Directions for this task:
Your task is to copy each line of the records that includes the string "doubtful".

Data under study:
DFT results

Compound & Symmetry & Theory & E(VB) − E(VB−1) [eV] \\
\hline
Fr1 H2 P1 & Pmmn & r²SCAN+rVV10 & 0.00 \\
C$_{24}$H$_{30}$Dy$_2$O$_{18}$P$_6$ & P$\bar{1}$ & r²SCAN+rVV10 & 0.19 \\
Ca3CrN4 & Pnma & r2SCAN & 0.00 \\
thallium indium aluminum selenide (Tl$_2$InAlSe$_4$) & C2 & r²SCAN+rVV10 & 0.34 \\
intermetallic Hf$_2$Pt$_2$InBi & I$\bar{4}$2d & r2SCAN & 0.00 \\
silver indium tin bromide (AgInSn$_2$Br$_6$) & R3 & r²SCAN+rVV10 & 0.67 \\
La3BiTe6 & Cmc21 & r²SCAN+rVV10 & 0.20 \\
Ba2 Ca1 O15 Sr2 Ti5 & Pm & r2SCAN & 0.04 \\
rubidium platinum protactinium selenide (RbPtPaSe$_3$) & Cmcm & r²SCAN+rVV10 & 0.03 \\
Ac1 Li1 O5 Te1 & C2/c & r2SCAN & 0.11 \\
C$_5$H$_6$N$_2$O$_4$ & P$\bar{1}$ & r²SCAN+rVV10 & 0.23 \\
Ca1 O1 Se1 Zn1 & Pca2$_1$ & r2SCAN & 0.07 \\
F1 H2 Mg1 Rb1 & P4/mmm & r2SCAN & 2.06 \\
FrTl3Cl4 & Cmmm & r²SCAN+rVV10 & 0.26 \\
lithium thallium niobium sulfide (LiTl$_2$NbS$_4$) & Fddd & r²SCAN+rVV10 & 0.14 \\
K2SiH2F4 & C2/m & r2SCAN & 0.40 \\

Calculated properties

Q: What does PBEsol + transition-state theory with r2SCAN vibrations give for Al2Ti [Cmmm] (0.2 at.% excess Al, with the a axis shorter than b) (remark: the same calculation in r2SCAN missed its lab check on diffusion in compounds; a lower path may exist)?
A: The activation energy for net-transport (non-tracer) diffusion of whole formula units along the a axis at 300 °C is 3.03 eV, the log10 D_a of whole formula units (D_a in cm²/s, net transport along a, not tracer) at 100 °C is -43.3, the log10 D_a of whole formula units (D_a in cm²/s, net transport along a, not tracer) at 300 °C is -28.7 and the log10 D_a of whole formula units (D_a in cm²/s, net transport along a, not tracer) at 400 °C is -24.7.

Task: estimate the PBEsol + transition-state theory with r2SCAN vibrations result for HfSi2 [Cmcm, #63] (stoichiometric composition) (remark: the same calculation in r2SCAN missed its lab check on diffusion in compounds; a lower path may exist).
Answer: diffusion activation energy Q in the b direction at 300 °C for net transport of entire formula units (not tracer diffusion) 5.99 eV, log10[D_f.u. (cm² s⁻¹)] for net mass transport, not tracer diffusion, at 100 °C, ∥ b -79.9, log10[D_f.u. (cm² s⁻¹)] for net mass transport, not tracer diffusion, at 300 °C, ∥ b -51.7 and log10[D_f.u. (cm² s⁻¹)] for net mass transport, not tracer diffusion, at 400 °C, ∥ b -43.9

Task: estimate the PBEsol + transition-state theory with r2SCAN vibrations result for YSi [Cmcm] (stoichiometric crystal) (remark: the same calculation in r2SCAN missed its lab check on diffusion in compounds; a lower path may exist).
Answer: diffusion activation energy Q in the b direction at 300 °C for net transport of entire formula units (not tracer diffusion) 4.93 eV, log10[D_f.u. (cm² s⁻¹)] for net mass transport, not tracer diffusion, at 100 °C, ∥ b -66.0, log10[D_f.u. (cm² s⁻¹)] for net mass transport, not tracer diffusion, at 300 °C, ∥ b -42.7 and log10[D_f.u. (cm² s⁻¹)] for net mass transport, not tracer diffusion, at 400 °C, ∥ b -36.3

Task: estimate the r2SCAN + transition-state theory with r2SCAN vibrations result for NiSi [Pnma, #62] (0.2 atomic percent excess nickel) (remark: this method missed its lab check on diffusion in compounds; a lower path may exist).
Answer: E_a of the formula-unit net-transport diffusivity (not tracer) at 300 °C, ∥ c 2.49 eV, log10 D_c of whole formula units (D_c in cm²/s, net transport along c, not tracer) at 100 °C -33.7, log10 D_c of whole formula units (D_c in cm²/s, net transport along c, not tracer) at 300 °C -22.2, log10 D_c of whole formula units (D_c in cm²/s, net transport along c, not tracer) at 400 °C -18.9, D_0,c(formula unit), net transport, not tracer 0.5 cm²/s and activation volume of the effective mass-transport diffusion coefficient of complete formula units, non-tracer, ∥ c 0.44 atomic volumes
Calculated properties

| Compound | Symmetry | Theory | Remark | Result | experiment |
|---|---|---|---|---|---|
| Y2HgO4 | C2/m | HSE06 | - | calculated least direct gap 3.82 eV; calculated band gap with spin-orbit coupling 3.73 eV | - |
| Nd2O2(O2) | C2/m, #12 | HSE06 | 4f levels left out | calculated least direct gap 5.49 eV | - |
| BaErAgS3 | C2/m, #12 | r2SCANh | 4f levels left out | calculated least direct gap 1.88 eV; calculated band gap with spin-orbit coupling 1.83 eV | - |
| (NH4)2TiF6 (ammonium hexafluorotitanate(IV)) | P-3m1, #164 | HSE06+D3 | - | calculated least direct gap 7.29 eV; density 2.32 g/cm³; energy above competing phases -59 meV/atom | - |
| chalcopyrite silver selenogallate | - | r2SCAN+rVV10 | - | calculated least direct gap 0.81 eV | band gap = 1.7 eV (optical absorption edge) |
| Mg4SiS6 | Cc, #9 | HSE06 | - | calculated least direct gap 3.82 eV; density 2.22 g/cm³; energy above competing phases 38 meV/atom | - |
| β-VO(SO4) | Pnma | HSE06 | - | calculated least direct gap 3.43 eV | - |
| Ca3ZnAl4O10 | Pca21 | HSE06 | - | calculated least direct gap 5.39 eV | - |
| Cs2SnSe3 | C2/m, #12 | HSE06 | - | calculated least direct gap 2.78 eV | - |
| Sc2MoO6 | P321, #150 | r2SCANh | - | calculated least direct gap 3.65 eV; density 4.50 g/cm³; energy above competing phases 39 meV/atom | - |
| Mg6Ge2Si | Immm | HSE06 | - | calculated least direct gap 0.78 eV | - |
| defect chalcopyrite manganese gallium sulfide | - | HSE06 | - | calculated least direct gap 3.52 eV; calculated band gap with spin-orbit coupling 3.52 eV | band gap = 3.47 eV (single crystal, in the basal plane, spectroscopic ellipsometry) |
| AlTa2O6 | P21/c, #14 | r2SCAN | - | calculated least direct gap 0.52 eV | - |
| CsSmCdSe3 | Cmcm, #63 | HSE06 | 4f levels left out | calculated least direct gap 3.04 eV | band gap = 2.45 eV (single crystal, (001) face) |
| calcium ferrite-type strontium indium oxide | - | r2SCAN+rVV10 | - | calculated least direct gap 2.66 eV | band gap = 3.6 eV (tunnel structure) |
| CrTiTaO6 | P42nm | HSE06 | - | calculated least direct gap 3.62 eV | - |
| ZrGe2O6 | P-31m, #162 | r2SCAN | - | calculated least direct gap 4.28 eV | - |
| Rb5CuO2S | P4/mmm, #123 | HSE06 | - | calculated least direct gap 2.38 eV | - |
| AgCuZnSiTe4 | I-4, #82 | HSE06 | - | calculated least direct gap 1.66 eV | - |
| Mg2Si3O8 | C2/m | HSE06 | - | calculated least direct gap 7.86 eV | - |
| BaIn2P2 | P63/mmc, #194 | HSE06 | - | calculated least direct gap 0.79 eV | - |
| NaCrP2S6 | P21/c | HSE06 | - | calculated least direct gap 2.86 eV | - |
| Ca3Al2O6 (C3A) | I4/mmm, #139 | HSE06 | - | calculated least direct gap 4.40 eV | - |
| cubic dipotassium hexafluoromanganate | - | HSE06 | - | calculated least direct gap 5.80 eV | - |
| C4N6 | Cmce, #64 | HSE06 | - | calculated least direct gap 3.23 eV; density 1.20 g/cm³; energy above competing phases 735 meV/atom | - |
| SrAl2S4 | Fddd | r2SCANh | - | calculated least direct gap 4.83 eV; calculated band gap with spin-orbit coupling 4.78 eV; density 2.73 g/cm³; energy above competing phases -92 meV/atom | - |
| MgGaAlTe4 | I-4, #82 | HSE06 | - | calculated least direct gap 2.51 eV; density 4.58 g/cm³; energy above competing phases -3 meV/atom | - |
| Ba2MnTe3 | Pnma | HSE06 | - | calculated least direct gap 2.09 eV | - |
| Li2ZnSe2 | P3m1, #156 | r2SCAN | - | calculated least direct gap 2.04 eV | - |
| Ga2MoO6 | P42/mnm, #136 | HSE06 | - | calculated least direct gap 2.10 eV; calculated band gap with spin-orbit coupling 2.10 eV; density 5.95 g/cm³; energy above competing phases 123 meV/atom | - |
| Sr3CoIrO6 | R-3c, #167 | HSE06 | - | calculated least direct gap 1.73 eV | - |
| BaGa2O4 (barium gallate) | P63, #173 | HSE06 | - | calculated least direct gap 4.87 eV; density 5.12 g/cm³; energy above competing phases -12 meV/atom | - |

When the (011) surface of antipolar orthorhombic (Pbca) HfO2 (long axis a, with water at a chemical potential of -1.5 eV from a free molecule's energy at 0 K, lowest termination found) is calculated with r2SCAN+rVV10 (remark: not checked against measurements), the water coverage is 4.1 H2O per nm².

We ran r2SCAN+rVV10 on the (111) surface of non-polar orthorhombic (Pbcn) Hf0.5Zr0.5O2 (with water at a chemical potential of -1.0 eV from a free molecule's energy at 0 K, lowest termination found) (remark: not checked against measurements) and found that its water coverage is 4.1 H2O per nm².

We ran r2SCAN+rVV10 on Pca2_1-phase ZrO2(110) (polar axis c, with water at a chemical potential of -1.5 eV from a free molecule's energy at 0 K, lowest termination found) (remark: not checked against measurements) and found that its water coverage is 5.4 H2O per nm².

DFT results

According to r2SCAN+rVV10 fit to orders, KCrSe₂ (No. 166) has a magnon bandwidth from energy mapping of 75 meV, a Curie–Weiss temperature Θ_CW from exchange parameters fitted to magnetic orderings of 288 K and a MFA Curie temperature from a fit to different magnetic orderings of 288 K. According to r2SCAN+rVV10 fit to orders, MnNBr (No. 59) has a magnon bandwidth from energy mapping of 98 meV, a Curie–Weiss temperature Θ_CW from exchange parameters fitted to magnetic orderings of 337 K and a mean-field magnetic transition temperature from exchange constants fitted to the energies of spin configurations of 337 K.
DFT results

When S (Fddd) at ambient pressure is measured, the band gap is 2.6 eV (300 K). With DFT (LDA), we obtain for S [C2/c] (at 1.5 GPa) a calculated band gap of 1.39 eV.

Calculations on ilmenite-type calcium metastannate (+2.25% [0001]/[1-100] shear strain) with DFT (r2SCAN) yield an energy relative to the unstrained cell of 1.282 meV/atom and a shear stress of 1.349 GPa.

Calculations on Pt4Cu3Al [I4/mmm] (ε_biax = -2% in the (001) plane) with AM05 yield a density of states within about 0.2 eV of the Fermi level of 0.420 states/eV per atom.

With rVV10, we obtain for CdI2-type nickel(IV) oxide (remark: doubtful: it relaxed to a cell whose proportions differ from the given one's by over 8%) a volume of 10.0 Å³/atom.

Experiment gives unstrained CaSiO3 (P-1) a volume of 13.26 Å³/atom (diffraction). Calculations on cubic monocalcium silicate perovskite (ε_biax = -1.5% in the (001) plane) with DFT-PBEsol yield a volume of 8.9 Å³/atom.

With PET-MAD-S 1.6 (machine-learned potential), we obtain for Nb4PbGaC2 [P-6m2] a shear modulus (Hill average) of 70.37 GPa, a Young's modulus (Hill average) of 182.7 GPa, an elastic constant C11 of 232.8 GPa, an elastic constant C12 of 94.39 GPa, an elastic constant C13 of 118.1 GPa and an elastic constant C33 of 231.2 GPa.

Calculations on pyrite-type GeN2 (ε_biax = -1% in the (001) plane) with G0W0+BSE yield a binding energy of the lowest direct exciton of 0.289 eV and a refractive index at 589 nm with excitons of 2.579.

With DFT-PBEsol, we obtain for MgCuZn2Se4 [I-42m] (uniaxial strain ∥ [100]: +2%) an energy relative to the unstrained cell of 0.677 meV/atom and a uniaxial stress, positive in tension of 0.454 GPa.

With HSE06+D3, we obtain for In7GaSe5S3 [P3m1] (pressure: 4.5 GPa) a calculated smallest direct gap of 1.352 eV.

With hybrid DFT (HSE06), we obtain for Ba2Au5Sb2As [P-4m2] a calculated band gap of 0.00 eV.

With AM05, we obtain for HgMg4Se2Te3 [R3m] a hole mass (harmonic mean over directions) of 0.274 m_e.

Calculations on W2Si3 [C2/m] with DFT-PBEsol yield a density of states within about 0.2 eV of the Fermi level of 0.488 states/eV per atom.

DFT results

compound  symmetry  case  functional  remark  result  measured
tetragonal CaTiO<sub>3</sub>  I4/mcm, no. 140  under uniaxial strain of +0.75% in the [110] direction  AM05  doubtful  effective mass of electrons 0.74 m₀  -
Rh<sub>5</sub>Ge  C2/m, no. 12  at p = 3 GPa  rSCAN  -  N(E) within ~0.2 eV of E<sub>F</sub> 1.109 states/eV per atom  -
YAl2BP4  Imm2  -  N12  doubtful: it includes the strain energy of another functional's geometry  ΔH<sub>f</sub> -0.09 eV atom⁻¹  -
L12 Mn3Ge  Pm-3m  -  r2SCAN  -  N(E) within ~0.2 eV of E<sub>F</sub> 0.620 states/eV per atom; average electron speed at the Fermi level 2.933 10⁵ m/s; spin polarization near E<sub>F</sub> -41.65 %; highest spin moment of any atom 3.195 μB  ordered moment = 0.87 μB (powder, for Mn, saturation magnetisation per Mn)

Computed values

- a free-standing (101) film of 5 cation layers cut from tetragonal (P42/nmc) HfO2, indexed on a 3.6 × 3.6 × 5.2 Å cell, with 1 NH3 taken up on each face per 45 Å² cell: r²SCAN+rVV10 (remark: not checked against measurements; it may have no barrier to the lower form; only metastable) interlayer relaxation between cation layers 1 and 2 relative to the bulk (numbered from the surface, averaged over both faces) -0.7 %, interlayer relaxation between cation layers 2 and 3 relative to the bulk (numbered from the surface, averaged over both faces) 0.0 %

Response area:
With rVV10, we obtain for CdI2-type nickel(IV) oxide (remark: doubtful: it relaxed to a cell whose proportions differ from the given one's by over 8%) a volume of 10.0 Å³/atom.
tetragonal CaTiO<sub>3</sub>  I4/mcm, no. 140  under uniaxial strain of +0.75% in the [110] direction  AM05  doubtful  effective mass of electrons 0.74 m₀  -
YAl2BP4  Imm2  -  N12  doubtful: it includes the strain energy of another functional's geometry  ΔH<sub>f</sub> -0.09 eV atom⁻¹  -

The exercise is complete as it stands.